Reputation: 460
I'm trying to find the best way to target the PDF download link and download it to the correct directory on my computer. I'm trying to use CasperJS & XPath, as it seems like its the easiest way.
Currently what I have:
var x = require('casper').selectXPath;
var fs = require('fs');
casper.start('http://www.regulations.gov/#!documentDetail;D=APHIS-2012-0047-0291');
var classVal = x("//a[@class='gwt-Anchor']/@href");
casper.download(classVal, 'C:/users/bnickerson/desktop/script/result/p.pdf');
Whenever this runs, it downloads a file, but its an html file just named p.pdf. If I open it, I get this:
HTTP Status 404 - /%5Bobject%20Object%5D
type Status report
message /%5Bobject%20Object%5D
description The requested resource (/%5Bobject%20Object%5D) is not available.
JBoss Web/7.0.17.Final
The page that I'm trying to get this PDF download from: http://www.regulations.gov/#!documentDetail;D=APHIS-2012-0047-0291
Upvotes: 1
Views: 3569
Reputation: 61892
You should look closer what arguments download
accepts. Don't mix selectors and plain strings. classVal
is an XPath selector and not the textual content that is behind the selector.
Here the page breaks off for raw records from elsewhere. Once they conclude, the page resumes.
- CaCuSe₂ (Pna2₁, No. 33), antisite calcium on the selenium sublattice, at the defect's most favorable μ limit: ML-r²SCAN with HSE06 band edges (remark: further charges may be stable) formation energy (EF = Eg/2) 3.0 eV
- BaHf₄(PO₄)₆ (R3̄, No. 148): ML-DFT-r2SCAN (remark: without LO-TO splitting) highest optical phonon frequency at Γ 1232 cm⁻¹
- a-Fe₈WB: ML-DFT-r2SCAN (remark: a learned potential made the glass; the modulus is about 15% above a fully relaxed glass's) Young modulus 161 GPa
- RuZn₃/GaAs (001) interface: ML-DFT-r2SCAN specific interface energy γi 0.9 J m-2
- NbOF₃ (2L): ML-r²SCAN+rVV10 (remark: this method failed a lab check) W_sep 0.34 J m-2
- CoRuAlSi₂ (P3m1, No. 156), Si and Ru on each other's sites, charge: 0: ML-DFT-r2SCAN close anti-site pair energy 2.0 eV
- SnTa₂S₆ (C2/c, No. 15), tin hopping between interstitial positions, ion charge: 2, path: the easiest: ML-HSE06 on a learned potential's paths activation energy for migration 0.7 eV
- TiMn₂VCu₂O₈(001) (Cc, No. 9), from the bulk band edges: ML-DFT-HSE06 valence band maximum below the vacuum level 5.6 eV
- Pd₄Rh₉Ge₅ (R3̄m, No. 166): ML-DFT-r2SCAN intrinsic resistivity at 300 K 43 uOhm cm
- SnSm₂ZnSe₅ (I4/mcm, No. 140): ML-DFT-HSE06 (remark: 4f levels left out) predicted band gap 1.0 eV
- In₀.₅Ga₀.₅As/In₀.₈₁₂₅Ga₀.₁₈₇₅As₀.₇₅P₀.₂₅ heterojunction grown on InP(001): ML-HSE06 with spin–orbit coupling (remark: this method failed a lab check) conduction band offset Ec(In₀.₈₁₂₅Ga₀.₁₈₇₅As₀.₇₅P₀.₂₅) − Ec(In₀.₅Ga₀.₅As) 0.0 eV
- Nb₃SBr₇ (2L): ML-r²SCAN+rVV10 (remark: this method failed a lab check) W_sep 0.25 J m-2
- In₀.₁₂₅Ga₀.₈₇₅As/Si₀.₂₅Ge₀.₇₅ heterojunction grown on GaP(001): ML-HSE06 with spin–orbit coupling (remark: this method failed a lab check) conduction band offset Ec(Si₀.₂₅Ge₀.₇₅) − Ec(In₀.₁₂₅Ga₀.₈₇₅As) -0.1 eV
- P-doped Ni at 550 K: ML-DFT-r2SCAN Gibbs energy of GB segregation -1.1 eV
- Zr₂ZnSi (P2₁/m, No. 11): ML-DFT-r2SCAN predicted band gap 0.0 eV
- AgLaF₄(102) (P4/mmm, No. 123), from the bulk band edges: ML-DFT-HSE06 valence band maximum below the vacuum level 7.2 eV
- K/β-Ga₂O₃ (100) interface: ML-r²SCAN with HSE06 band edges (remark: this method failed a lab check) electron Schottky barrier -0.1 eV
- C2O2Cl2Br2 (P212121): ML-r²SCAN+rVV10 E_form -0.5 eV per atom
- ZrAgAl₂ (P4/mmm, No. 123): ML-DFT-r2SCAN (remark: without LO-TO splitting) highest optical phonon frequency at Γ 311 cm⁻¹
- Bi₂Ge₂S₅ (P3̄m1, No. 164): ML-r²SCANh high-frequency dielectric constant ε∞ 16
- non-crystalline SnGeTeSe (atomic ratio Sn:Ge:Te:Se = 42:4:18:36): ML-r²SCAN with HSE06's shift (remark: a learned potential made the glass; this method failed a lab check) predicted optical band gap Eg from the Tauc plot 0.7 eV
- antifluorite potassium telluride(331), from the bulk band edges: ML-r²SCAN+rVV10 valence band maximum below the vacuum level 4.2 eV
- non-crystalline SiC:H (16 at.% Si, 43 at.% C and 41 at.% H, 1.830 g/cc): ML-r²SCAN+rVV10 (remark: a learned potential made the glass) Young modulus 89 GPa
- K₆Be₃GaSi₃Se₁₄ (C2, No. 5): ML-DFT-HSE06 predicted band gap 1.5 eV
# Estimates from a network trained on simulations for possibly hypothetical materials (not first-principles results)

[ML-r2SCAN meta-GGA] RbSbO₃ [R3̄, rhombohedral] (remark: without LO-TO splitting): top zone-centre optical mode = 674 cm^-1
[ML-r2SCAN+rVV10] BeGeSb2 [I-42d] (remark: without LO-TO splitting): top zone-centre optical mode = 506 cm^-1
[ML-r2SCAN+U] MgMn16GeS4O16 [Pnma] (remark: without LO-TO splitting): top zone-centre optical mode = 654 cm^-1
[ML-r2SCAN meta-GGA] SrZr₂N₂S₂ [Amm2, orthorhombic] (remark: without LO-TO splitting): top zone-centre optical mode = 675 cm^-1
[ML-r2SCAN meta-GGA] Bi3Se4Cl [P21/m] (remark: without LO-TO splitting): top zone-centre optical mode = 206 cm^-1
[ML-r2SCAN+rVV10] zinc beryllium rhodium sulfide (Zn₇Be₈RhS₁₆) [P1, triclinic] (remark: without LO-TO splitting): top zone-centre optical mode = 590 cm^-1
[ML-r2SCAN meta-GGA] LaLu7O12 [I212121] (remark: without LO-TO splitting): top zone-centre optical mode = 611 cm^-1
[ML-r2SCAN+rVV10] yttrium gallium oxide (Y₃GaO₆) [Cmc2₁, orthorhombic] (remark: without LO-TO splitting): top zone-centre optical mode = 678 cm^-1
[ML-r2SCAN meta-GGA] W-Rh-Pt compound WRh₂Pt₄ [C2/m, monoclinic] (remark: without LO-TO splitting): top zone-centre optical mode = 215 cm^-1
[ML-r2SCAN meta-GGA] Ta-Pd compound TaPd₂ [Immm, orthorhombic] (remark: without LO-TO splitting): top zone-centre optical mode = 194 cm^-1
[ML-r2SCAN meta-GGA] Cs4Re2O9 [P4/n] (remark: without LO-TO splitting): top zone-centre optical mode = 938 cm^-1
[ML-PBE0] SrMgGe₃F₁₂ [I4/mmm, tetragonal] (remark: without LO-TO splitting): top zone-centre optical mode = 613 cm^-1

Approximate values from a learned model for known or invented materials (not simulated directly)

Al2Zn6GaAg2Pt in P-6m2; ML-DFT-r2SCAN; plasma frequency: 5.9 eV
Co6CuNi in R-3m; ML-r2SCAN, from the Fermi surface; mean plasma frequency: 6.8 eV
Y6InSb2Te3 in C2/m; ML-r2SCAN+rVV10; plasma frequency: 2.8 eV
SrMg3Ge2 in Pnma; ML-DFT-r2SCAN; plasma frequency: 1.2 eV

At the ML-r²SCAN+D3 level, amorphous Ge₁₂As₁₄Se₇₄ (remark: a learned potential made the glass) shows a predicted band gap excluding tail states of 1.73 eV.

At the ML-HSE06 level, amorphous Ga₅Si₂₃Sb₇₂ (remark: a learned potential made the glass) shows a predicted band gap excluding tail states of 1.36 eV.

According to ML-r²SCAN, amorphous (La₂O₃)₀.₇₃₉(SiO₂)₀.₂₆₁ (remark: a learned potential made the glass) has a predicted gap with tail states of 3.97 eV.

According to ML-HSE06, amorphous (SiO₂)₀.₈₂₄(Al₂O₃)₀.₀₇(TiO₂)₀.₀₅₃(MgO)₀.₀₅₃ (remark: a learned potential made the glass) has a predicted gap with tail states of 4.82 eV.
{"compound": "OsPt3Si4", "space_group": "Pm", "method": "ML-r2SCAN", "elastic modulus c33 [GPa]": 343}
{"compound": "Mn3AlGe4", "space_group": "P21/c", "method": "ML-r2SCAN", "elastic modulus c33 [GPa]": 173}
{"compound": "V5Ru4Ir", "space_group": "P4/mmm", "method": "ML-r2SCAN", "elastic modulus c33 [GPa]": 380}
{"compound": "Co3OF5", "space_group": "Cm", "method": "ML-r²SCAN+U", "elastic modulus c33 [GPa]": 197}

A S-on-Ca antisite defect in ordered Ba0.5Ca0.5S in P-3m1, #164 was studied in ML-r²SCAN with HSE06 band edges (remark: further charges may be stable), where its acceptor level (0/−1) above Ev equals 1.8 eV.

Within ML-HSE, a F self-interstitial in Ni(PF6)F in P-1, #2 (remark: further charges may be stable) is found to have an acceptor level (0/−1) above Ev of 2.4 eV.

Bi vacancy in CsBa3PbBi in Pmc21 was studied in ML-HSE (remark: further charges may be stable), where its acceptor level (0/−1) above Ev equals 1.0 eV.

A Ti dopant on a Ta site in CdLaMgTaO6 in Pc, #7 was studied in ML-r²SCAN with HSE06 band edges (remark: further charges may be stable), where its acceptor level (0/−1) above Ev equals 1.0 eV.

A Mg dopant on an Al site in Y3Al5O12 (yttrium aluminum garnet) in Ia-3d, #230 was studied in ML-DD-RSH-CAM (remark: further charges may be stable), where its acceptor level (0/−1) above Ev equals 2.1 eV.

An In dopant on a Cd site in CdAlGeAs3 in C2, #5 was studied in ML-DD-RSH-CAM (remark: further charges may be stable), where its acceptor level (0/−1) above Ev equals 1.4 eV.

Au on Bi's site in BiAlTeO6 in P312 was studied in ML-HSE (remark: further charges may be stable), where its acceptor level (0/−1) above Ev equals 1.0 eV.

Within ML-HSE, the Sr vacancy in Sr2MgSb2 in Ibam, #72 (remark: further charges may be stable) is found to have an acceptor level (0/−1) above Ev of 0.0 eV.

Within ML-DD-RSH-CAM, a P dopant on an O site in Ba2MgTi2O7 in P1, #1 (remark: further charges may be stable) is found to have an acceptor level (0/−1) above Ev of 3.6 eV.

A N self-interstitial in MgCN2 (magnesium carbodiimide) in R-3m, #166 was studied in ML-HSE (remark: further charges may be stable), where its acceptor level (0/−1) above Ev equals 2.4 eV.

A Cl dopant on a S site in LaAsS4 in I4_1/acd, #142 was studied in ML-r²SCAN+rVV10 with HSE06 band edges (remark: further charges may be stable), where its acceptor level (0/−1) above Ev equals 1.6 eV.

A H interstitial defect in Al6C5 in C2/m, #12 was studied in ML-DD-RSH-CAM (remark: further charges may be stable), where its acceptor level (0/−1) above Ev equals 1.4 eV.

| Crystal | Symmetry | System | Method | Remark | Result |
|---|---|---|---|---|---|
| In3PS3 | Pmn21 | - | ML-DD-r2SCANH | - | estimated bandgap energy 2.12 eV |
| amorphous Zr0.89Ba0.11O0.13N1.17 | - | - | ML-DFT (r2SCAN) | a learned potential made the glass | εs 27.1 |
| orthorhombic LiNH3I | #36 | Vac_H migration, ion charge: 3, path: the easiest | ML-HSE06 on a learned potential's paths | - | activation energy for migration 0.29 eV |
| tetragonal Nb3Ca2Li2SbO13 | #81 | Li hopping between interstitial positions, ion charge: 1, path: the easiest | ML-r2SCAN on a learned potential's paths | - | activation energy for migration 0.52 eV |
| tetragonal intermetallic MgNi | #123 | Vac_Ni migration, path: the easiest | ML-r2SCAN on a learned potential's paths | - | activation energy for migration 1.24 eV |
| rhombohedral bismuth | #166 | Mn as a dilute alloying solute | ML-r2SCAN+rVV10 | - | solution enthalpy referenced to the pure solute element 1.04 eV |
| Nb2PdSe6 in bilayer form | - | - | ML-r2SCAN+rVV10 | this method failed a lab check | interlayer separation energy 0.355 J/m^2 |
| orthorhombic lanthanum tin selenide (LaSn2Se4) | #63 | - | ML-r2SCAN+rVV10 | - | bulk modulus B0 57 GPa |
| InAs0.3125P0.6875/MgS0.5625Se0.125Te0.3125 heterojunction, coherently strained to (001)-oriented GaAs | - | - | ML-HSE06 + spin-orbit coupling | this method failed a lab check | VBO (first layer relative to the second layer) 0.78 eV |
| orthorhombic Al2ZnAs2Se | #31 | - | ML-r2SCAN+rVV10 | - | formation enthalpy -0.66 eV atom⁻¹ |
| cubic ordered AlAs0.875P0.125 | #216 | single As ↔ Al site swap, charge: 0 | ML-DFT (r2SCAN) | - | formation energy of a close antisite pair 3.29 eV |
| β-Al1.5In0.25Ga0.25O3/β-Al0.5In0.5GaO3 on β-Al0.75Ga1.25O3(010) | - | - | an ML model of a dielectric-dependent hybrid + spin-orbit coupling | this method failed a lab check | VBO (first layer relative to the second layer) -0.45 eV |
| cubic aluminum arsenide | #216 | Zn atom occupying an Al lattice site | ML-hybrid DFT (HSE06) | further charges may be stable | (0/-) CTL above the VBM 0.11 eV |
| TaAs(103) deposited on TiN(100) | - | - | ML-r2SCAN+rVV10 | this method failed a lab check | work of interfacial separation 1.26 J/m^2 |
| Ge2TeS | Pm | - | ML-HSEsol | - | estimated bandgap energy 0.20 eV |
| tetragonal intermetallic Zr2Pd9Au | #123 | neutral Pd vacancy defect, in the palladium-rich limit | ML-DFT (r2SCAN) | - | energy of formation 1.41 eV |
| triclinic actinium praseodymium zinc oxide (Ac6Pr4Zn10O25) | #1 | - | ML-hybrid DFT (HSE06) | 4f levels left out | estimated bandgap energy 3.33 eV |
| amorphous Al37Cu26B22P15 oxide | - | - | ML-r2SCAN with HSE06's shift | a learned potential made the glass; this method failed a lab check | estimated Tauc gap energy ET 4.64 eV |
| Pnma ZrGe(010) on P6422 TaSi2(10-10), fit 2 | - | - | ML-r2SCAN+rVV10 | this method failed a lab check | work of interfacial separation 3.01 J/m^2 |
| monoclinic lanthanum selenate | #6 | - | ML-HSE06, on the structure from r2SCAN | - | high-frequency dielectric constant ε∞ 2.61 |
| triclinic aluminum chromium oxide (Al19CrO30) | #1 | - | ML-r2SCAN+U | - | bulk modulus B0 239 GPa |
| interface between WSi2 and 3C-SiC(001) | - | - | ML-r2SCAN with HSE06 band edges | this method failed a lab check | n-type SBH 0.52 eV |
| HfN(100) deposited on hexagonal Co(10-10) | - | - | ML-r2SCAN+rVV10 | this method failed a lab check | work of interfacial separation 3.12 J/m^2 |
| monoclinic Hg2P3Cl | #15 | Br atom occupying a Cl lattice site, growth conditions giving the lowest defect formation energy | ML-r2SCAN with HSE06 band edges | further charges may be stable | formation energy with the Fermi level at midgap 0.08 eV |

You can retrieve an element attribute using getElementAttribute
.
casper.then(function(){
var classVal = x("//a[@class='gwt-Anchor' and contains(@href,'contentType=pdf')]");
var url = casper.getElementAttribute(classVal, "href");
casper.download(url, 'C:/users/bnickerson/desktop/script/result/p.pdf');
});
Upvotes: 2